Nicolas Cage (left) and Nicholas Hoult lead in Chris McKay’s comedy “Renfield.” The film is the latest adaptation of the novel “Dracula.”

With soul-sucking tropes and wonderfully biting humor, “Renfield” lurks in the shadows of the so-bad-it’s-good subgenre of movies. There is no denying that the film is as awful as it is hilarious, but its gleeful absurdity lets the audience giggle as much as they groan. Luring you in with a cheesy voiceover and the saddest looking Nicholas Holt since “Skin’s” second season, “Renfield” takes a stab at being a successful oddball comedy. 

The film follows Renfield, the personal assistant to Dracula, as he attempts to take control of his life for the better. When he finds himself caught up in a crime family’s drama, Renfield teams up with stubborn traffic cop Rebecca Quincy, played by Awkwafina, to rid New Orleans of evil, supernatural or not. The path to freedom gets a little bloodier though as the duo fights corruption, codependency and, worst of all, a cocaine-fueled Ben Schwartz. 

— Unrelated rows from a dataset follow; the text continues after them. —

## Cs6OTe2 [P-3m1]
r2SCAN results
ΔEf: -1.24 eV/atom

Simulation summary

r2SCAN run on monoclinic gallium oxide, calcium-for-gallium substitution, octahedrally coordinated Ga site, q = -1 finished: Ca displacement from the ideal lattice site = 0.10 Å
When a Hf vacancy defect (VHf) in orthorhombic-I HfO2 is calculated with r2SCAN with HSE06 band edges, the emission FWHM at room temperature for electron capture in charge state -3 is 0.74 eV.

“Renfield” will not be everyone’s vein of humor. The dialogue is terrible, the editing is frantic, and the plot is absolutely batty. Yet, it works. The film’s saving grace is that nothing about it can be taken seriously, allowing the audience to revel in its stupidity. For the easy one and a half hour runtime, you are free to cackle at horrible jokes and gasp at gory fight scenes, worrying only that the movie is fun and not if it’s “good.”

Using the pairing of Dracula and his familiar, there is a campy — or perhaps ‘vampy’ — attempt at a metaphor for abusive relationships that is somehow not completely terrible. Support groups, self-help books and affirmations shouted like battle cries almost add depth to an otherwise wobbly plot. While the humorous aspects of this do its job to keep you entertained, anything worthwhile past that in regards to meaningful themes is shrouded in uncertainty. 

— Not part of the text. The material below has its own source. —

* rutile-based superlattice of TiO2 and HfO2 layered parallel to the (100) plane, 1 and 1 cation planes in turn, stress-free, space group Cmm2, the ideal rutile cell's axes, single domain at 0 K and fixed strain: DFT-LDA (remark: the same calculation in r2SCAN+rVV10 missed its lab check; the cell is polar, so this may be a frozen ferroelectric's response; undoped rutile TiO2 comes out much too soft) lowest principal static permittivity 33.2, middle principal static permittivity 36.4, highest principal static permittivity 38.8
Computed values

[LAK on r2SCAN geometries] a-InGaZnO4 (cooling rate 3 K/ps), In atom (bonded to 5 O; 3.17 Å from the defect) at an O vacancy holding two H (charge 0; as two H on metals; the missing O was bonded to 1 In, 1 Ga and 1 Zn; nearest metals Zn at 2.1 Å, In at 2.1 Å, Zn at 2.7 Å, Ga at 3.0 Å and Ga at 3.1 Å) (remark: such values missed their lab check, which had only other elements; a learned potential made the glass): C_Q (e²qQ/h) of ¹¹⁵In = 280 MHz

The dialogue does not just hit you over the head with its lack of subtlety. Rather, the severity of it fully stakes you through the heart. Every plot point is explicitly stated in a horribly written one liner delivered with a laughable graveness. You can barely keep a straight face when any of the star-studded cast opens their mouth, but it helps add more goofiness to an already bad movie. If you wanted a great script, maybe you should have set your expectations differently when you watched the trailer. 

There is a hilarious intensity in every performance that perfectly contrasts the absurdity of the narrative. Nicolas Cage’s oddity makes for the perfect Dracula, Awkwafina is giving every cop show a run for their money, and Ben Schwartz continues to prove his ghoulishly comedic talent. In theory, the seriousness of this star-studded cast seems to be fighting for this year’s Academy Awards, but in practice, it comes off as the highest budget daytime soap opera ever. The cast takes “Renfield” from a bizarre B-movie to a horror comedy worth seeing.

The best part of the movie are the action sequences, which rival “John Wick” in bloodshed and captivating violence. If you have ever wanted to see Nicholas Holt rip a guy’s arms off and impale someone else with them, this is the movie for you. If that was not something on your bucket-list, heed the R-rated warning. The fighting is just as wacky as every other aspect of this movie but it succeeds in keeping the energy up amid eye rolling dialogue.  

“Renfield” puts a lighthearted spin on a horror classic, letting you laugh with and at the vampy themes. What it lacks in nuance or cinematic flair it makes up for in jaw-dropping action sequences and easy laughs that turn a ridiculous movie into a bloody good time. “Renfield” is not a perfect movie, but it never tries to be. Instead, it allows its own stupidity to be the driving force behind a messy plot with a satisfying watch.